Not even I understand how much those nearly eight months — from 30 November 1993 to 28 July 1994 — affected the rest of my life. I was used as cheap and reliable labor, exposed to hard labor in the citrus harvest, to the substantial economic benefit of the Cuban regime and the Grupo B.M. y Waknine & Berezovsky Co. Ltd. Over the years now I hve come to understand that it was a chapter God had for me. The experiences I went through had to do with things far beyond what I imagine, given all that I have been and done since then.
My friend Omar Lopez Montenegro whom I met last June on my trip to Poland excitedly tells his experience at the famous Pre-University of de la Víbora, a site which has also been immortalized thanks to another of its graduates, the writer Leonardo Padura Fuentes, who turned this mythical place into the origin of the backstory of his character detective Mario Conde.
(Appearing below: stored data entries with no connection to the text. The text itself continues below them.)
Calculated properties

Within DFT-r2SCAN, La5Pd5Cu2 (space group C2/m) is found to have a La 5d partial density of states at the Fermi level per eV per La atom of 0.87, a La 4f partial density of states at the Fermi level per eV per La atom of 0.085, a Pd 4d partial density of states at the Fermi level per eV per Pd atom of 0.12 and a Cu 3d partial density of states at the Fermi level per eV per Cu atom of 0.069.
ZnAu2Sb (space group C2/m, no. 12) was studied in DFT-r2SCAN, where its Drude plasma frequency equals 7.50 eV, its vF,rms equals 11.0 ×10⁵ m/s, its ρ·λ equals 10.2 ×10⁻¹⁶ Ω m², its ωp,min equals 6.64 eV, its plasma frequency along the direction where it is highest equals 7.96 eV and its ρ × λ (best axis) equals 9.07 ×10⁻¹⁶ Ω m².
Within r²SCAN+rVV10, C18H30CoN8O10 (space group P-1) is found to have an electron density-of-states effective mass of 6.0 m_e, an effective DOS Nc (T = 300 K) of 3.7e+20 cm^-3, an energy separation to the next conduction band of the same spin of 0.04 eV, a separation between the spin-up and spin-down conduction band minima of 0.07 eV, a density-of-states mass md* for holes of 17 m_e and an effective DOS Nv (T = 300 K) of 1.7e+21 cm^-3.
CuCs2H3 (space group P63/mmc, no. 194) was studied in r²SCAN+rVV10 shifted to the HSE06 gap, where its ordinary-ray index of refraction at a wavelength of 589 nm equals 1.94 and its refractive index at 589 nm for light polarized along c equals 1.93.
Cs2SeI4 (space group I4/mmm) was studied in r²SCAN+rVV10, where its Se–I nearest-neighbor distance equals 2.83 Å and its Cs–I nearest-neighbor distance equals 3.88 Å.
InBa3Se4Br (space group I4/mcm, no. 140) was studied in r²SCAN+rVV10, where its pressure derivative of the band gap equals -18.2 meV/GPa, its computed band-gap deformation potential dE_g/d ln V equals 0.68 eV, its computed aV (lowest direct gap) equals -0.92 eV and its bulk modulus −V(∂P/∂V) equals 37.4 GPa.
Sn3FeTi5 (space group Pbcm, no. 57) was studied in DFT-r2SCAN, where its ΔHf equals -0.37 eV/atom.
UCdLi2S4 (space group P2/m, no. 10) was studied in DFT-r2SCAN, where its occupied S 3p band center relative to the valence band maximum equals -3.20 eV.
Within r²SCAN+rVV10, C40H16Br2N8O2 (space group C2, no. 5) is found to have an EFG Vzz (O) of 14.8 ×10²¹ V/m², a η of the EFG at O of 0.63, a magnitude of e²qQ/h at the O site of 9.15 MHz, a frequency of the uppermost O NQR line of 2.57 MHz, an EFG Vzz (Br) of 73.3 ×10²¹ V/m² and a η of the EFG at Br of 0.14.
Within r²SCAN+SOC, C14H13N3O (space group P21, no. 4) is found to have a spin-splitting energy ΔE (VB) of 0.00 meV and a spin splitting ΔCB of 0.00 meV.
alluaudite-type NaMn3H2P3O12 was studied in r²SCAN+U, where its elastic modulus c44 equals 34.6 GPa, its elastic modulus c55 equals 47.3 GPa, its elastic modulus c66 equals 39.3 GPa, its elastic modulus c15 equals 1.6 GPa, its elastic modulus c25 equals 2.5 GPa and its elastic modulus c35 equals -9.2 GPa.
Rh3Fe (space group Cmmm, no. 65) was studied in DFT-r2SCAN, where its average QTAIM atomic volume of Fe equals 10.3 Å^3 and its average QTAIM atomic volume of Rh equals 14.5 Å^3.
Ag4Pt4Pd (space group I4/mmm, no. 139) was studied in DFT-r2SCAN, where its interband imaginary permittivity ε″ at 0.5 eV equals 73, its interband imaginary permittivity ε″ at 0.75 eV equals 41, its interband imaginary permittivity ε″ at 1 eV equals 33, its interband imaginary permittivity ε″ at 1.25 eV equals 29, its interband imaginary permittivity ε″ at 1.5 eV equals 25 and its interband imaginary permittivity ε″ at 2 eV equals 18.
RhNiAs (space group P4/nmm, no. 129) was studied in DFT-r2SCAN, where its Drude plasma frequency equals 3.32 eV, its vF,rms equals 6.43 ×10⁵ m/s, its ρ·λ equals 29.3 ×10⁻¹⁶ Ω m², its ωp,min equals 2.89 eV, its plasma frequency along the direction where it is highest equals 3.52 eV and its ρ × λ (best axis) equals 26.2 ×10⁻¹⁶ Ω m².
MoLa2O6 (space group I41/acd, no. 142) was studied in DFT-r2SCAN, where its electron eff. mass (ab plane) equals 2.1 m_e.
Within DFT-r2SCAN, Ca3RuGa3Ge2 (space group P-62m) is found to have a reflectance at a wavelength of 450 nm of 49 %, a reflectance at a wavelength of 550 nm of 49 %, a reflectance at a wavelength of 633 nm of 48 % and a reflectance at a wavelength of 650 nm of 47 %.
Pt3Ti2Sc (space group P2/m, no. 10) was studied in DFT-r2SCAN, where its (ρλ)_max (worst transport axis) equals 35.6 ×10⁻¹⁶ Ω m².
BiGaMg2 (space group P4/mmm, no. 123) was studied in DFT-r2SCAN, where its volume-normalised absorption cross-section of a small spherical particle in water over 400–700 nm equals 11 μm²/μm³ and its volume-normalised absorption cross-section of a small spherical particle in water over 700–1350 nm equals 3.3 μm²/μm³.
KGe3TaO9 (space group P-6c2, no. 188) was studied in DFT-r2SCAN, where its electron eff. mass (ab plane) equals 0.85 m_e and its me* along c equals 0.40 m_e.
Sn3In12Mg (space group P4/mmm, no. 123) was studied in DFT-r2SCAN, where its average QTAIM atomic volume of Mg equals 8.9 Å^3, its average QTAIM atomic volume of In equals 26.8 Å^3 and its average QTAIM atomic volume of Sn equals 28.7 Å^3.
Within DFT-r2SCAN, PuNa2O2Cl4 (space group C2/m, no. 12) is found to have an energy above the hull (EAH) of 33 meV atom⁻¹, an energy of cohesion of 3.94 eV/atom, a density ρ of 3.68 g/cc and a spin-orbit-corrected formation energy per atom of -2.162 eV/atom.
SrCa2SnH2 (space group Cmcm) was studied in DFT-r2SCAN, where its ΔHf equals -0.72 eV/atom.
Within DFT-r2SCAN, Ti2Co3In (space group P4/mmm) is found to have a N(EF) of 0.34 per eV per atom.
C4H6ClLiO6 (space group P-1, no. 2) was studied in r²SCAN+rVV10, where its EFG Vzz (Li) equals 0.04 ×10²¹ V/m², its η of the EFG at Li equals 0.87, its magnitude of e²qQ/h at the Li site equals 0.039 MHz, its frequency of the uppermost Li NQR line equals 0.022 MHz, its EFG Vzz (Cl) equals -1.62 ×10²¹ V/m² and its η of the EFG at Cl equals 0.90.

The joint non-violent resistence of Omar and other friends prevented some gatekeepers from cutting their long hair during a period of mobilization in the field. I lived something similar in Boom 400 of the EJT (Ejercito de Trabajo Juvenil, or the Youth Labor Army) and above all the vivid outrages will stay with me forever.
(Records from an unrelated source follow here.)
Simulation summary

InGaZnO<sub>4</sub> in No. 10, Cr<sub>Ga</sub> center, Ga and Zn ordered in rows, charge 0, spin 3/2, about Cs symmetry, nucleus: In with 6 O at 2.15 to 2.21 Å, 3.63 Å from the atom with the most spin, mean of 2 alike
functional: r2SCAN on HSE06 geometries
remark: the sign means little, as η is near 1
¹¹⁵In nuclear quadrupole coupling constant: 144 MHz

amorphous SiO<sub>2</sub> with 4.1 OH groups/nm², C atom (in C8H11O2Si; bonded to H and 2 C; one of 5 alike) of the adsorbed product of the step O-H* + SiPh(OMe)3 → O-SiPh(OMe)2* + MeOH, coverage 0.69 per nm²
functional: HSE06 ΔSCF on r2SCAN+rVV10 geometries
remark: not checked against measurements; one small patch, and a learned potential made the glass; the surface is metastable, as it has a lower form; the product may have lower forms
core-level C 1s binding-energy shift (relative to C bonded to H and 2 C in gaseous SiPh(OMe)3, 1.39 and 1.40 Å from its heavy neighbours): -0.28 eV

S in place of one Ru atom in the top plane of the Ru(0001) surface
functional: rev-vdW-DF2
z(S) − z(top atoms of clean surface): 0.24 Å
off-site relaxation distance of sulfur: 0.60 Å
closest sulfur–ruthenium contact distance: 2.39 Å
Bader charge on S: -0.54 e
largest atomic displacement in the host lattice: 0.15 Å

C11b MoSi<sub>2</sub>, vanadium substitutional on Mo
functional: DFT (r2SCAN)
remark: not checked against measurements
lowest principal value of the force dipole tensor (positive when it dilates the crystal): -4.8 eV
intermediate eigenvalue of the elastic dipole tensor (positive for lattice expansion): -4.8 eV
highest principal component of the elastic dipole tensor, P<sub>max</sub> (positive for expansion of the host): -0.8 eV

chlorine-terminated Si(001)-2×1 surface, in-plane strain +1.5% (positive = tensile), reaction C (second layer) + Si (top layer) → C (top layer) + Si (second layer) (direct exchange between the top two layers; the two bonded atoms swap places directly, with no adatom or vacancy to help), 2.44 nm² cell
functional: HSE06-D3(BJ)//r2SCAN+rVV10
remark: not checked against measurements
activation energy E<sub>a</sub>: 2.84 eV
reverse barrier height with respect to an intermediate: 1.60 eV

bare Mo(110), C atom (bonded to 2 H, C and S) of intact adsorbed EtSH, coverage 0.89 per nm²
functional: r2SCAN ΔSCF on r2SCAN+rVV10 geometries
remark: its lab check passed, but had no case like this; at best metastable, as a reacted form is lower
C 1s core-electron binding energy (CEBE) from E<sub>F</sub> on a scale anchored to one measured line: 285.17 eV

theta-Al<sub>2</sub>O<sub>3</sub>, diffusion of Al-site Mg via Al vacancies, path: the lowest for long-range travel along one line, charge -4
functional: DFT (r2SCAN)
remark: a rival form or path lies close; the pair may not be bound; not checked against measurements
lowest principal component of the activation elastic dipole tensor, transition state minus the orientation average of the ground state (positive if the crystal expands): 1.4 eV
intermediate principal value of the saddle-point elastic dipole tensor relative to the orientation-averaged ground state (positive = expansive): 7.7 eV
max. principal value of the migration dipole tensor, transition state minus orientational average of the ground state (> 0 for expansion): 25.2 eV

[GaF<sub>2</sub>(H<sub>2</sub>O)<sub>4</sub>]⁺ cation in water, octahedral, singlet
functional: ωB97M-V/SMD//B3LYP-D4 with no outer waters
HOMO energy: -12.567 eV
lowest unoccupied molecular orbital (LUMO) energy (state may be diffuse): 0.301 eV
implicit-solvent free energy of solvation: -352.0 kJ mol⁻¹
dipole moment in the center-of-mass frame: 5.00 D

SiMe3(NMe2) adsorbed on Si(111), with one Cl on each top Si atom, coverage 0.87 per nm², intact
functional: rev-vdW-DF2//r2SCAN+rVV10
remark: not checked against measurements
energy of adsorption, negative when adsorption is favorable: -0.44 eV

antiparallel bilayer of H-MoTe2 in AbA CbC stacking, sites lettered from the bottom, anions in capitals
functional: rev-vdW-DF2
remark: not checked against measurements
computed band gap: 1.07 eV

monoclinic HfO2 in P21/c, interstitial Ir, in its lowest form at each charge
functional: hybrid DFT (HSE06)
remark: the supercell may bias an open shell's anisotropy; not checked against measurements
thermodynamic transition level ε(+2/+1) relative to the valence band maximum at a hydrostatic volumetric strain of -1.5%: 2.334 eV
thermodynamic transition level ε(+2/+1) relative to the valence band maximum at a hydrostatic volumetric strain of +1.5%: 2.292 eV
(+2/+1) charge transition level above the VBM at -2% biaxial strain in the (001) plane: 2.530 eV
(+2/+1) charge transition level above the VBM at +2% biaxial strain in the (001) plane: 2.166 eV
Fermi level above E<sub>V</sub> at which the stable charge state changes between +2 and +1, at -1% strain under uniaxial stress along [100]: 2.418 eV
Fermi level above E<sub>V</sub> at which the stable charge state changes between +2 and +1, at +1% strain under uniaxial stress along [100]: 2.190 eV

alpha-SnO in P4/nmm, Er on Sn's site, in the growth that favours it most, with chemical potentials relative to the elements of -5.68 eV for Er and 0 eV for Sn
functional: r2SCAN+rVV10 with HSE06 band edges
remark: an unsure finite-size correction; the guest's 4f shell is frozen; not checked against measurements
defect formation energy at the valence band maximum (q = +1): 1.78 eV
E<sub>form</sub> (E<sub>F</sub> at midgap): 1.91 eV

amorphous oxide of Ga and Zn in the atomic ratio 2:1, Ga atom (neighbours O at 1.84, 1.85 and 1.90 Å; H at 1.63 Å; nearest metal Ga at 3.12 Å; 1.63 Å from the defect) at an O vacancy holding one H (charge 0; as H on metal; the missing O was bonded to 3 Ga; nearest metals Ga at 1.6 Å, Ga at 1.9 Å, Ga at 2.1 Å, Ga at 3.6 Å and Ga at 3.6 Å)
functional: DFT (r2SCAN)
remark: a learned potential made the glass; this form is never the stable one in HSE06
atomic s spin population ρ<sub>s</sub> in the PAW sphere: 0.031 electrons
p-projected spin density integrated over the atomic PAW sphere: 0.038 electrons
d component of the site-projected spin magnetisation (PAW sphere): 0.007 electrons

gaseous Ru(allyl)2(CO), name: bis(allyl)(carbonyl)ruthenium
functional: binary-encounter-Bethe (BEB) theory on Hartree-Fock orbitals with an ωB97M-V threshold
remark: not checked against measurements; Hartree-Fock's electronic state may differ from DFT's
total EI cross section (8 eV): 0.0432 Å²
total EI cross section (10 eV): 0.539 Å²
total EI cross section (12 eV): 1.46 Å²
total EI cross section (15 eV): 3.46 Å²
total EI cross section (20 eV): 7.78 Å²
total EI cross section (30 eV): 14.6 Å²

After walking for three months among the concentration camps adjacent to the towns of San Jose Torriente and San José de Marcos, they made us return to that of Socorro en Pedro Betancourt. Supposedly from this Boom 400, which was our original camp, the suppliies assigned to us should have arrived, but we received nothing during those three months during which we wandered on some supposed mission whose high work goals were never met.
During those three months we didn’t even get a pass to go to our homes. We felt sorry for ourselves. Our clothes were dirty and ragged as could be. Most of us were walking barefoot, a few with broken boots. One of the generals named Acebedos came by for inspections and called us “the shirtless”, and a relaxed captain in the camp next to Torrientes, seemingly moved by compassion, told us — pointing at his massive gut: “Don’t be discouraged boys, I lost this belly in the army”.
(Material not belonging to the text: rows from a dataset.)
Calculated properties

optB88-vdW//r2SCAN+rVV10 gives pentakis(dimethylamido)tantalum adsorbed on a full inhibitor layer of butanethiol (bound by BuSH → C4H9S* + ½ H2; 6.1 per nm²), less one molecule per cell, on bare Cu(111) (1.48 nm² cell) (remark: not checked against measurements) an energy of molecular adsorption, with negative values meaning bound of -0.81 eV.
r2SCAN+rVV10 gives H2 adsorbed on bare TiC(100) (1.21 nm² cell) (remark: not checked against measurements) an energy of molecular adsorption, with negative values meaning bound of -0.16 eV.
r2SCAN+rVV10 predicts that HfCl4 adsorbed on a full inhibitor layer of aniline (bound by aniline → C6H6N* + H*; 4.5 per nm²), less one molecule per cell, on clean C54-TiSi₂(001) (supercell area of 1.57 nm²) (remark: not checked against measurements; the slab has a lower form) has an energy of molecular adsorption, with negative values meaning bound of -0.85 eV.
optB88-vdW//r2SCAN+rVV10 predicts that WCl5 adsorbed on a full inhibitor layer of aniline (bound by aniline → C6H6N* + ½ H2; 2.0 per nm²), less one molecule per cell, on clean W(110) surface (supercell area of 1.48 nm²) (remark: not checked against measurements) has an energy of molecular adsorption, with negative values meaning bound of -5.98 eV.
HSE06-D3(BJ)//r2SCAN+rVV10 predicts that H2 adsorbed on a full inhibitor layer of ethanethiol (bound by EtSH + OH* → C2H5S* + H2O; 4.5 per nm²) on amorphous Al2O3 with 7.2 OH per nm² (1.11 nm² cell) (remark: r2SCAN+rVV10 missed its lab check on layers' densities and losses; one patch of a glass that a learned potential made; the slab has a lower form) has an energy of molecular adsorption, with negative values meaning bound of -0.06 eV.
RPBE//r2SCAN+rVV10 gives HfCl4 adsorbed on TiN(111), with a full layer of O in the places of the next N, and H on one O in three (0.93 nm² cell) (remark: not checked against measurements; includes a surface proton's move) an energy of molecular adsorption, with negative values meaning bound of 0.16 eV.
optB88-vdW//r2SCAN+rVV10 gives tricarbonyl(trimethylenemethane)ruthenium adsorbed on a full inhibitor layer of 1,3-dimethylimidazol-2-ylidene (bound by IMe → C5H7N2* + ½ H2; 3.8 per nm²) on bare Ru(0001) (1.57 nm² cell) (remark: not checked against measurements) an energy of molecular adsorption, with negative values meaning bound of -0.64 eV.
rev-vdW-DF2//r2SCAN+rVV10 gives dicarbonyl(cyclopentadienyl)(ethyl)ruthenium adsorbed on non-crystalline Si₃N₄ with 4.3 surface NH₂ and 4.3 surface NH per square nanometer (supercell area of 1.16 nm²) (remark: not checked against measurements; one patch of a glass that a learned potential made; the slab has a lower form) an energy of molecular adsorption, with negative values meaning bound of -0.70 eV.
r2SCAN+rVV10 predicts that MoOCl4 adsorbed on 4H-SiC(0001), with one OH on each top Si atom (0.98 nm² cell) (remark: not checked against measurements; an electron probably moves on adsorption; on the hexagonally stacked one of this polytype's two terraces) has an energy of molecular adsorption, with negative values meaning bound of -0.58 eV.
r2SCAN+rVV10 predicts that Mo(C6H6)2 adsorbed on a full inhibitor layer of acetic acid (bound by AcOH → C2H3O* + O* + ½ H2; 3.9 per nm²) on clean Mo(110) surface (supercell area of 1.54 nm²) (remark: not checked against measurements; a structure isn't fully relaxed) has an energy of molecular adsorption, with negative values meaning bound of -1.20 eV.
r2SCAN+rVV10 predicts that bis(cyclopentadienyl)ruthenium adsorbed on amorphous SiO2 with 4.1 OH per nm² (1.45 nm² cell) (remark: not checked against measurements; one patch of a glass that a learned potential made; the slab has a lower form) has an energy of molecular adsorption, with negative values meaning bound of -1.04 eV.
rev-vdW-DF2//r2SCAN+rVV10 gives MoO2Cl2 adsorbed on a full inhibitor layer of bis(dimethylamino)dimethylsilane (bound by SiMe2(NMe2)2 + H* → SiC4H12N* + C2H7N; 2.3 per nm²) on hydroxylated monoclinic ZrO₂(1̄11) facet bearing 4.5 bridging OH groups per square nanometer (supercell area of 1.33 nm²) (remark: not checked against measurements; the reference layer relaxed to a lower form) an energy of molecular adsorption, with negative values meaning bound of -0.29 eV.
Computed values

r2SCAN+D3(BJ) predicts that 2H-NbS2 (space group P63/mmc) has an average DOS within approximately ±0.2 eV of the Fermi level of 0.888 states/eV per atom. DFT (LDA) gives Ca4Zn (space group I4/m) an average DOS within approximately ±0.2 eV of the Fermi level of 1.025 states/eV per atom. DFT-HSE06 gives CrGe2 (space group I4/mmm) (on the lattice of CrSi2) an average DOS within approximately ±0.2 eV of the Fermi level of 0.028 states/eV per atom. DFT (LDA) predicts that Ge<sub>2</sub>Sn (space group P4/nmm, tetragonal) (at the lattice parameters of Ni<sub>2</sub>Sn) has an average DOS within approximately ±0.2 eV of the Fermi level of 0.374 states/eV per atom. AM05 predicts that LaNi<sub>2</sub>P<sub>2</sub> (space group I4/mmm, tetragonal) has an average DOS within approximately ±0.2 eV of the Fermi level of 0.365 states/eV per atom. DFT (LDA) gives Rh<sub>3</sub>Zn<sub>2</sub>In (space group P4/mmm, tetragonal) an average DOS within approximately ±0.2 eV of the Fermi level of 0.418 states/eV per atom. vdW-DF-C09 gives MoCu<sub>2</sub> (space group I4/mmm, tetragonal) an average DOS within approximately ±0.2 eV of the Fermi level of 0.604 states/eV per atom, a mean carrier speed at the Fermi energy of 5.511 10⁵ m/s, a G<sub>H</sub> of 74.54 GPa, a Young's modulus (Voigt–Reuss–Hill average) of 199.7 GPa, a C11 of 316.7 GPa and a C12 of 141.3 GPa. DFT-PBEsol predicts that Y<sub>3</sub>Au<sub>2</sub>Ga (space group P4/mmm, tetragonal) (+0.75% [100] uniaxial strain) has an average DOS within approximately ±0.2 eV of the Fermi level of 0.589 states/eV per atom, a strain energy per atom of 0.421 meV/atom and a σ (uniaxial, tension positive) of 0.544 GPa. r2SCAN+D4 predicts that MgCdZn<sub>2</sub> (space group Cmmm, orthorhombic) has an average DOS within approximately ±0.2 eV of the Fermi level of 0.322 states/eV per atom. r2SCAN+D4 gives La<sub>2</sub>AlCd (space group P4/mmm, tetragonal) (at the lattice parameters of La<sub>2</sub>InCd) an average DOS within approximately ±0.2 eV of the Fermi level of 0.690 states/eV per atom and a mean carrier speed at the Fermi energy of 3.066 10⁵ m/s. BLYP+U predicts that Sr<sub>2</sub>RuCdO<sub>6</sub> (space group C2/m, monoclinic) has an average DOS within approximately ±0.2 eV of the Fermi level of 0.510 states/eV per atom, a spin polarisation near the Fermi level of 99.72 % and a largest local magnetic moment (spin contribution) of 1.271 μB. DFT-r2SCAN gives ScZrRuFe (space group F-43m, cubic) (biaxially strained by -1.5% in the (001) plane) an average DOS within approximately ±0.2 eV of the Fermi level of 0.502 states/eV per atom, a mean carrier speed at the Fermi energy of 5.512 10⁵ m/s, a strain energy per atom of 8.008 meV/atom and a mean in-plane stress (negative in compression) of -5.441 GPa. DFT-r2SCAN gives NbW<sub>4</sub> (space group I4/mmm, tetragonal) an average DOS within approximately ±0.2 eV of the Fermi level of 0.320 states/eV per atom, a ħω_p (directional average) of 5.944 eV, an ab-plane unscreened plasma frequency of 6.096 eV, an intraband plasma frequency ω<sub>p</sub> (E ∥ c) of 5.627 eV, a mean ρ<sub>0</sub> × λ over crystal directions of 12.90 10⁻¹⁶ Ω m² and a basal-plane ρλ of 12.24 10⁻¹⁶ Ω m². MS2 gives tetragonal YC2 (space group I4/mmm) (+2% uniaxial strain along [110], other dimensions held) an average DOS within approximately ±0.2 eV of the Fermi level of 0.257 states/eV per atom and a mean carrier speed at the Fermi energy of 9.252 10⁵ m/s. r2SCAN+rVV10 predicts that ScCu<sub>4</sub>In (space group F-43m, cubic) (+0.8% [001] uniaxial strain) has an average DOS within approximately ±0.2 eV of the Fermi level of 0.096 states/eV per atom, a strain energy per atom of 0.431 meV/atom and a σ (uniaxial, tension positive) of 1.227 GPa. DFT-PBEsol gives Fe2P-type Pt<sub>2</sub>Ge an average DOS within approximately ±0.2 eV of the Fermi level of 0.213 states/eV per atom. DFT (LDA) gives Sc<sub>4</sub>NbTe<sub>4</sub> (space group C2/m, monoclinic) (at the lattice parameters of Sc<sub>4</sub>SbTe<sub>4</sub>) an average DOS within approximately ±0.2 eV of the Fermi level of 0.636 states/eV per atom. vdW-DF-cx predicts that Ba<sub>2</sub>SrCaCu (space group P4/mmm, tetragonal) (at the lattice parameters of Ba<sub>2</sub>SrCaAg) has an average DOS within approximately ±0.2 eV of the Fermi level of 0.737 states/eV per atom. r2SCAN+SOC gives Ga<sub>4</sub>N<sub>2</sub>PAs (space group R3m, rhombohedral) (at the lattice parameters of Al<sub>4</sub>N<sub>2</sub>PAs) an average DOS within approximately ±0.2 eV of the Fermi level of 0.057 states/eV per atom. MS-B86bl gives lutetium monoxide (space group P6<sub>3</sub>/mmc, hexagonal) an average DOS within approximately ±0.2 eV of the Fermi level of 0.295 states/eV per atom and a mean carrier speed at the Fermi energy of 4.360 10⁵ m/s. HSE12s predicts that AlB2-type scandium diboride (biaxially strained by +1.6% in the (0001) plane) has an average DOS within approximately ±0.2 eV of the Fermi level of 0.223 states/eV per atom, a mean carrier speed at the Fermi energy of 7.320 10⁵ m/s, a strain energy per atom of 8.925 meV/atom and a mean in-plane stress (negative in compression) of 8.749 GPa. DFT (LDA) predicts that Ti2PdPtZn2In2 (space group P-4m2) has an average DOS within approximately ±0.2 eV of the Fermi level of 0.533 states/eV per atom. HSEsol gives CoCu<sub>2</sub>In (space group P4/mmm, tetragonal) (remark: doubtful: the run may have ended in a false, metastable or unconverged electronic or spin state) an average DOS within approximately ±0.2 eV of the Fermi level of 0.235 states/eV per atom and a mean carrier speed at the Fermi energy of 6.113 10⁵ m/s. DFT-HSE06 predicts that Mo<sub>4</sub>Pt (space group R-3m, rhombohedral) has an average DOS within approximately ±0.2 eV of the Fermi level of 0.581 states/eV per atom.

On returning to our original camp, we held out the hope that things might change, but on arrival, a new unit chief met us: a Navy captain whose punishment was being sent to the EJT. And I became aware of another characterisic of this invincible army: it was the punishment site for MININT, Armed Forces, and even Navy officers.
For us, the officer’s reception was to inform us that we’d just arrived at Boom 400, and we had to earn all we asked for. An additional answer to our worries was the delivery of immense Chinese machetes, and after a miserable lunch, he made us go to some place infested with the invasive marabú weed that we had to pull up and prepare for the planting of citrus.
That was more than a humiliation. Supposedly, in those conditions we didn’t cut even one marabú, our patience having completely dripped away, so even better we organized and so it was like that night in May 1994 when, in protest, the complete squad deserted and we agreed that nobody would return for at least a week. The silent exit from the camp and the trip, one by one, through the orange orchards towards the national highway where in a matter of minutes we undertook a course towards Las Villas, were the most glorious moments of those eight months of abuse.
On our return, at least those who returned — some never did — we were subject to trial in the camp’s ampitheater, seeking an answer: “Who had been the leader?” The end of the trial consisted in the delivery of the supplies they’d deprived us of for the last eight months, our manner of nonviolent protest showed the vulnerability of those who thought they had power and made us discover that power was really in our hands.
The en masse desertion of an EJT squad had made the news all over the island and uncovered corruption in high places. Although I was liberated, that unforgettable July 28, 1994, I can’t deny that since then, orange juice runs through my veins.